The truth-about-drones opinion has the potential to force the administration to come clean on a variety of policies, but don’t expect them to do any of that anytime soon. This week, the OLC released a list of 2013 unclassified legal opinions to the Huffington Post’s Ryan Reilly in response to his own FOIA request. The subjects of all but one were blacked out:
[Maybe Obama can use this as a logo for his “Transparency Administration”]
You’ll notice something over almost every blacked-out line in that photo: the b(5) exemption to the Freedom of Information Act, the bane of lawyers and FOIA nerds, which can more accurately be described as the “withhold it because we want to” exemption. It’s been the subject to critical Congressional testimony and a blistering investigation from National Security Archive of the many times the government has used the exemption to black out embarrassing details, fraud or illegality – only to have the uncensored documents leak to the press, steadily and conveniently, at a later date.
It’s an exemption that the Obama administration once promised to curtail. Like many of its promises, the government took the opposite route. In 2013, according to a recent study by the Associated Press, the Obama administration invoked the “withhold it because we want to” exemption a record 81,752 times.

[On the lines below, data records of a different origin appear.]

First-principles data

Ag2HgGeSeS3 (Cm), (110) surface, ending in half a plane of Hg over Se, from the bulk band edges | r2SCAN | conduction band minimum below the vacuum level: 5.07 eV
(1 1 0)-oriented monoclinic La3Os2O10 surface (No. 12), top layer a half-occupied layer of La, then O and O, from the bulk band edges | r2SCAN | ionization energy: 3.68 eV
PdSe2O5 (C2/c), Cl on O's site, site 8f at 0.13 0.23 0.13, in equilibrium with the phases into which the crystal would decompose | r2SCAN+rVV10 with HSE06 band edges | midgap formation energy: 1.92 eV
stibiocolumbite (NbSbO4), O interstitial | r2SCAN with HSE06 band edges (remark: further charges may be stable) | trap level Et − Ev (+2/0): 0.90 eV | trap depth Ec − Et (+2/0): 2.83 eV | trap level Et − Ev (0/−2): 1.95 eV | trap depth Ec − Et (0/−2): 1.77 eV
beta-Ga2O3 (No. 12), S at the O position neighboring interstitial H | HSE06 (remark: shallow levels aren't counted) | most negative stable charge state: 1 e
rhombohedral ThHTeBr (No. 160) | r2SCAN+rVV10 | shortest Th–H bond length: 2.38 Å | shortest H–Br bond length: 3.03 Å | shortest Th–Te bond length: 3.11 Å
orthorhombic ordered Cd0.5Zn0.5S (No. 26), Cd interstitial, at the allowed chemical potentials that minimize its formation energy | r2SCAN with HSE06 band edges (remark: further charges may be stable) | midgap formation energy: 1.58 eV
scheelite-type BaWO4 (I41/a), F on O's site, in the growth that favours it most | r2SCAN with HSE06 band edges | formation energy (charge +1, Fermi level at VBM): -2.54 eV | formation energy (charge 0, Fermi level at VBM): 1.72 eV | formation energy (charge -1, Fermi level at VBM): 6.70 eV
tetragonal AgGa2AsSe2 (No. 119), Si at the Ga position | DD-RSH-CAM | trap level Et − Ev (+1/0): 1.17 eV | trap depth Ec − Et (+1/0): 0.01 eV
(1 0 0)-oriented orthorhombic CaMgSi surface (No. 62), top layer Ca, then Mg, from the bulk band edges | r2SCAN | conduction band minimum below the vacuum level: 1.86 eV
(2 0 -1)-oriented monoclinic ordered Cu2Hg0.6Zn0.4SnS4 surface (No. 5), top layer S, then Zn, from the bulk band edges | HSE06 | conduction band minimum below the vacuum level: 5.16 eV
triclinic WO3 (P-1), (001) surface, ending in O over WO2, from the bulk band edges | r2SCAN | ionization energy: 8.27 eV
cubic ordered Mg0.25Hg0.75Se (No. 215), Al at the Mg position, at the allowed chemical potentials that minimize its formation energy | r2SCAN+rVV10 with HSE06 band edges (remark: Its formation energy is below zero at every Fermi level, so either the crystal takes up this defect in bulk, or a competing phase that would limit it isn't listed) | midgap formation energy: -0.57 eV
orthorhombic MgSnAsP (No. 24), P vacancy | r2SCAN+rVV10 with HSE06 band edges | ZPL for capture of a valence-band hole (initial charge state -1): 0.88 eV | Franck–Condon shift for hole capture at charge -1: 0.24 eV | average phonon energy for hole capture in charge state -1: 17 meV | HR factor S, lower limit (h⁺ capture, charge state -1): 14.1 | classical activation barrier to radiationless hole capture at a centre of charge -1: 0.43 eV | free-to-bound emission peak (radiative hole capture, initial q = -1): 0.64 eV
MnSc2SnO6 (R3), (10-14) surface, ending in O over 2 O | r2SCAN+U | mean surface energy γ: 1.35 J/m^2 | depth of empty surface states below the conduction band minimum: 0.25 eV | mean tensile surface stress averaged over in-plane directions: 1.5 N/m
cubic perovskite SrSiO3, Cl at the O position | HSE06 | trap level Et − Ev (+1/0): 4.70 eV | trap depth Ec − Et (+1/0): 0.01 eV
triclinic C2H8NNaO6P2 (No. 2), Na vacancy | r2SCAN+rVV10 with HSE06 band edges (remark: further charges may be stable) | unpaired-electron count n_unp at a net charge of 0: 1 | unpaired-electron count n_unp at a net charge of -1: 0.00
tetragonal CaAg2O4 (No. 88), O interstitial | r2SCAN with HSE06 band edges | zero-phonon line (ZPL) for electron capture at q = +1: 1.61 eV | lattice relaxation energy for electron capture by the +1 charge state: 0.20 eV | mean phonon energy of the q → q − 1 electron-capture transition with q = +1: 52 meV | lower bound on the HR factor for electron capture at charge +1: 3.7 | classical ΔEb for nonradiative electron capture at charge +1: 2.54 eV | luminescence peak if a centre of charge +1 captures an electron radiatively: 1.41 eV
(2 1 1)-oriented zinc-blende BeS surface, top layer a half-occupied layer of BeS, then BeS, from the bulk band edges | r2SCAN | conduction band minimum below the vacuum level: 2.80 eV
cristobalite-type BPO4 (I-4), (100) surface, ending in half a plane of O over O, from the bulk band edges | r2SCAN | ionization energy: 10.77 eV
triclinic ZnIn2TeSe3 (No. 1), Te-on-Se antisite, 1a site (0.65, 0.62, 0.75), most favorable growth conditions for the defect | r2SCAN+rVV10 with HSE06 band edges | midgap formation energy: 0.05 eV
Ag2GaAlO4 (P-3m1), N on O's site, site 2d at 1/3 2/3 0.08 | HSE06 (remark: further charges may be stable) | trap level Et − Ev (0/−1): 0.75 eV | trap depth Ec − Et (0/−1): 1.68 eV
Ga4TiO8 (C2/m), Ga on Ti's site | HSE06 (remark: further charges may be stable) | trap level Et − Ev (+1/−1): 0.85 eV | trap depth Ec − Et (+1/−1): 3.41 eV
rhombohedral BaAl2Sb2O7 (No. 155), Si at the Al position, at the allowed chemical potentials that minimize its formation energy | r2SCAN with HSE06 band edges | formation energy (charge +1, Fermi level at VBM): -2.00 eV | formation energy (charge -1, Fermi level at VBM): 5.59 eV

But it’s also one of the exemptions the Second Circuit rejected this week. Coupled with recent court orders in recent Freedom of Information Act cases over NSA surveillance and the promising “magistrate’s revolt”, in which lower level judges rejecting the Justice Department’s broad requests for data and calling for more transparency, it’s possible the Snowden Effect has reached the judiciary, just as the executive branch tries to shut down any vestige of candor within its own secretive ranks.